More than a third of Russian films fail to recoup state subsidies
Every year, Russia’s Culture Ministry and Cinema Foundation allocate more than 5 billion rubles ($78.5 million) to the production of Russian motion pictures. This month, for the first time, the government has published data about these subsidies for domestic films. The numbers aren’t great. According to the released data, of the 38 movies that each received at least 100 million rubles ($1.6 million) since 2015, fourteen not only bombed at the box office, but failed to recoup their state investment.
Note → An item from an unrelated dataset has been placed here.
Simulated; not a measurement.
{"property": "segregation of a dopant, solute or vacancy to a planar fault", "host": "NiAl", "host_structure": "B2", "fault": "antiphase boundary on (1 1 2), with a shift of 1/2[1 1 -1]", "guest": "Pt on a site of Al", "series": ["Guests on sites of Al at the antiphase boundary on (1 1 2), with a shift of 1/2[1 1 -1] in B2 NiAl"], "definition": "A segregation energy is that of the cell with the guest at a site, less that with it at the reference, 12.3 Å from the fault's middle. A negative one means that the fault binds the guest.", "method": "r²SCAN, with plane waves and PAW, in a fixed periodic cell of 168 sites, in which the faults lie 25 Å apart and the guest 8.1 Å from its images. The learned potential PET-MAD, which knows no charge, relaxed 15 starts, with the guest or its neighbours pushed off each site. r²SCAN relaxed every atom, from each ideal site, keeping each start's symmetry. The plane waves faded out smoothly about a cutoff of 570 eV, with Gaussian smearing of 0.2 eV, and energies are taken to zero width. It was relaxed on 3×3×1 k-points, and its energy is on 9×7×2. The DFT code's search for lower electronic states ran on each final structure, on the coarser mesh, and included magnetic ones. PBEsol and RPBE repeated the main sites as single points on r²SCAN's structures, at 360 and 360 eV. The structures were scaled by 0.999 for PBEsol and 1.018 for RPBE, which brings the pure host to that functional's own volume. There is no spin–orbit coupling, and no vibration or temperature. Neighbours are listed out to 3.03 Å, or to 1.22 times the nearest one's distance if that is more.", "known_errors": "These segregation energies haven't been checked against measurements. Wider or longer cells, or denser k-meshes, moved the energies of ten substitutional solutes in nonmagnetic elemental metals by 0.005 eV (5%) on average, and at most by 0.02. Larger cells weren't tried in compounds. A search with three times the starts and no symmetry changed one of 13 cases drawn at random, none of them an interstitial, by over 0.01 eV. That was Ni in TiN, by 0.06, which can leave its site in several directions. A metal's expansion is an estimate, corrected by the finer mesh's stress and a guessed stiffness, and can differ by 0.05 Å from its relaxed structure's.", "doubts": ["Some of these results are doubtful; see the notes after them."], "segregation_energy_on_the_site_nearest_the_fault's_middle_eV": {"r2SCAN": -0.8, "PBEsol": -0.708, "RPBE": -0.704}, "agreement": "The methods agree on the sign. They span 0.096, or 13% of their mean size.", "sites": [{"height_ang": -0.64, "segregation_energy_eV": {"r2SCAN": -0.8, "PBEsol": -0.708, "RPBE": -0.704}, "r2SCAN": {"without_the_guest": {"neighbours_ang": "2 Ni at 2.422, 1 Ni at 2.462, 1 Ni at 2.471, 1 Ni at 2.496, 1 Al at 2.655, 2 Al at 2.712, 2 Ni at 2.738, 1 Al at 2.740, 2 Al at 3.000", "bader_charge_e": 1.58}, "neighbours_ang": "1 Al at 2.479, 2 Al at 2.532, 1 Ni at 2.599, 2 Ni at 2.614, 1 Ni at 2.656, 1 Ni at 2.692, 1 Al at 2.852, 2 Ni at 2.859, 2 Al at 2.892, 1 Ni at 2.902", "move_off_the_site_ang": 0.23, "bader_charge_e": -2.06, "segregation_on_the_coarser_mesh_eV": -0.806}}, {"height_ang": -1.78, "segregation_energy_eV": {"r2SCAN": -0.341, "PBEsol": -0.3, "RPBE": -0.297}, "r2SCAN": {"without_the_guest": {"neighbours_ang": "1 Ni at 2.448, 3 Ni at 2.457, 2 Ni at 2.483, 1 Ni at 2.513, 1 Al at 2.655, 2 Al at 2.797, 1 Al at 2.883, 1 Ni at 2.982, 2 Al at 3.000", "bader_charge_e": 1.8}, "neighbours_ang": "1 Al at 2.457, 2 Ni at 2.596, 1 Ni at 2.607, 1 Ni at 2.612, 2 Ni at 2.643, 1 Ni at 2.687, 2 Al at 2.784, 2 Al at 2.796, 1 Al at 2.930, 1 Ni at 2.973", "move_off_the_site_ang": 0.18, "bader_charge_e": -1.72, "segregation_on_the_coarser_mesh_eV": -0.336}}, {"height_ang": -2.92, "segregation_energy_eV": {"r2SCAN": -0.305}, "r2SCAN": {"without_the_guest": {"neighbours_ang": "1 Ni at 2.468, 4 Ni at 2.478, 2 Ni at 2.495, 1 Ni at 2.602, 1 Al at 2.740, 2 Al at 2.797, 1 Al at 2.849, 2 Al at 2.888", "bader_charge_e": 1.93}, "neighbours_ang": "1 Al at 2.505, 1 Ni at 2.580, 2 Ni at 2.603, 2 Ni at 2.615, 2 Al at 2.627, 2 Ni at 2.655, 1 Ni at 2.733, 1 Al at 2.767, 2 Al at 2.911", "move_off_the_site_ang": 0.08, "segregation_on_the_coarser_mesh_eV": -0.31}}, {"height_ang": -11.12, "segregation_energy_eV": {"r2SCAN": 0.006}, "r2SCAN": {"without_the_guest": {"neighbours_ang": "8 Ni at 2.481, 6 Al at 2.863", "bader_charge_e": 1.94}, "neighbours_ang": "6 Ni at 2.598, 2 Ni at 2.607, 4 Al at 2.777, 2 Al at 2.797", "move_off_the_site_ang": 0.0, "bader_charge_e": -1.48, "segregation_on_the_coarser_mesh_eV": -0.001}}, {"height_ang": -12.29, "role": "the reference", "stands_at_eV": 0.0, "r2SCAN": {"without_the_guest": {"neighbours_ang": "8 Ni at 2.481, 6 Al at 2.863", "bader_charge_e": 1.94}, "neighbours_ang": "6 Ni at 2.599, 2 Ni at 2.605, 4 Al at 2.778, 2 Al at 2.796", "move_off_the_site_ang": 0.0, "bader_charge_e": -1.48}}], "relaxation_volume_at_the_reference_from_the_cell's_pressure_r2SCAN_ang3": 2.8, "clean_fault_r2SCAN": {"energy_mJ_per_m2": 826, "expansion_along_the_normal_ang": 0.14, "volume_for_each_site_ang3": 11.81}, "perfect_crystal_r2SCAN": {"space_group": "Pm-3m (221)", "unstrained_cell_to_which_the_indices_refer": {"a_ang": 2.864, "b_ang": 2.864, "c_ang": 2.864, "alpha": 90.0, "beta": 90.0, "gamma": 90.0}, "bulk_modulus_at_fixed_shape_and_sites_GPa": 176}, "structures_r2SCAN": {"about": "The atoms are those nearest the guest, in Å from it, with z along the fault's normal.", "cell_ang": [[8.1, 0.0, 0.0], [0.0, 9.921, 0.0], [-2.025, -2.5, 24.695]], "at_a_height_of_-0.64_ang": ["Pt 0.000 0.000 0.000", "Al -0.001 -0.932 2.297", "Al 2.011 0.925 1.230", "Al -2.011 0.925 1.231", "Ni -0.001 2.598 -0.060", "Ni 2.073 -0.808 -1.370", "Ni -2.074 -0.811 -1.370", "Ni -0.002 -2.655 -0.011", "Ni 0.000 0.851 -2.554", "Al 0.000 -1.614 -2.351", "Ni 2.104 -1.574 1.128", "Ni -2.106 -1.573 1.127", "Al -1.962 1.684 -1.293", "Al 1.962 1.686 -1.293", "Ni 0.000 1.618 2.409", "Al 2.021 -3.250 -1.303", "Ni 2.016 -0.007 3.505", "Ni -2.017 -0.007 3.506", "Al -2.022 -3.251 -1.303", "Al 4.050 -0.232 -0.154", "Al 0.000 3.315 -2.466", "Ni 0.000 -3.388 2.410", "Al 2.038 0.010 -3.638", "Al -2.038 0.009 -3.638", "Ni 2.097 3.426 1.149", "Ni -2.097 3.427 1.149"], "at_the_reference": ["Pt 0.000 0.000 0.000", "Ni -0.001 2.598 0.007", "Ni 0.001 -2.598 -0.007", "Ni -2.111 0.879 1.237", "Ni -2.111 -0.878 -1.238", "Ni 2.111 0.878 1.238", "Ni 2.111 -0.879 -1.237", "Ni -0.002 0.862 -2.458", "Ni 0.002 -0.862 2.458", "Al -1.968 -1.597 1.135", "Al 1.968 1.597 -1.135", "Al -1.969 1.597 -1.135", "Al 1.969 -1.597 1.135", "Al 0.000 -1.612 -2.285", "Al 0.000 1.612 2.285", "Al 4.050 0.000 0.000", "Al 0.000 3.318 -2.350", "Al 0.000 -3.318 2.350", "Al -2.035 0.006 3.531", "Al 2.035 -0.006 -3.530", "Al -2.037 -0.007 -3.531", "Al 2.037 0.007 3.531", "Al -2.038 3.334 1.177", "Al -2.038 -3.334 -1.177", "Al 2.038 3.334 1.177", "Al 2.038 -3.334 -1.177"]}, "notes_on_the_results": {"doubts": ["The guest made whole atomic planes slide, by up to 0.25 Å, which a lone guest couldn't do, so its energy there may be too low."]}, "run_times": ["r²SCAN relaxation of the perfect crystal, in the DFT code (2 atoms): 16 s on 8 vCPUs (AMD EPYC).", "a search of a boundary's structures on the learned potential PET-MAD (42 atoms): 54 s on 16 vCPUs (AMD EPYC).", "r²SCAN relaxation of a fault, with single points of it and of the perfect crystal, in the DFT code (42 atoms): 952 s on 16 vCPUs (AMD EPYC).", "a search of a guest's sites and forms on the learned potential PET-MAD (168 atoms): 91 s on 16 vCPUs (AMD EPYC).", "r²SCAN runs of the wide cell without a guest, in the DFT code, 2 runs (168 atoms): 634 to 805 s each on 16 vCPUs (Intel Xeon, Intel Xeon 6975P-C).", "r²SCAN relaxation and single point of a guest at one site, in the DFT code, 5 runs (168 atoms): 991 to 2,180 s each on 32 vCPUs (AMD EPYC, Intel Xeon).", "PBEsol search for the perfect crystal's volume, in the DFT code (2 atoms): 5 s on 8 vCPUs (AMD EPYC).", "PBEsol single points on r²SCAN's structures, in the DFT code, 3 runs (168 atoms): 515 to 1,158 s each on 16 vCPUs (Intel Xeon).", "RPBE search for the perfect crystal's volume, in the DFT code (2 atoms): 7 s on 8 vCPUs (AMD EPYC).", "RPBE single points on r²SCAN's structures, in the DFT code (168 atoms): 492 s on 16 vCPUs (AMD EPYC).", "a step, with no result as it ran out of memory, 2 runs: 545 to 1,609 s each on 16 vCPUs (Intel Xeon).", "RPBE single points on r²SCAN's structures, in the DFT code, 2 runs (168 atoms): 620 to 752 s each on 32 vCPUs (AMD EPYC 9755, Intel Xeon)."]}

The biggest flops were “Seven Pairs of Unclean,” a war film that got 119 million rubles ($1.9 million) in tax-payer money and earned just 1 million rubles ($15,700) in theaters, and “The Crimean Bridge: Made With Love!” a romantic comedy written by RT editor-in-chief Margarita Simonyan that earned 70 million rubles ($1.1 million) on 100 million rubles in public funding.
The public gained access to Russia’s State Support Film Database on October 21. The archives currently go back to 2015, though Culture Minister Vladimir Medinsky says the government plans to add data on ministry grants going back to 2008 and Cinema Foundation grants as far back as 2010.
Russia’s Culture Ministry has repeatedly supported initiatives to boost domestic cinema, including higher ticket prices on Hollywood films, dramatically more expensive foreign release licenses, and even quotas on foreign films in theaters. The government has also delayed the premieres of Hollywood movies that would compete with domestic releases.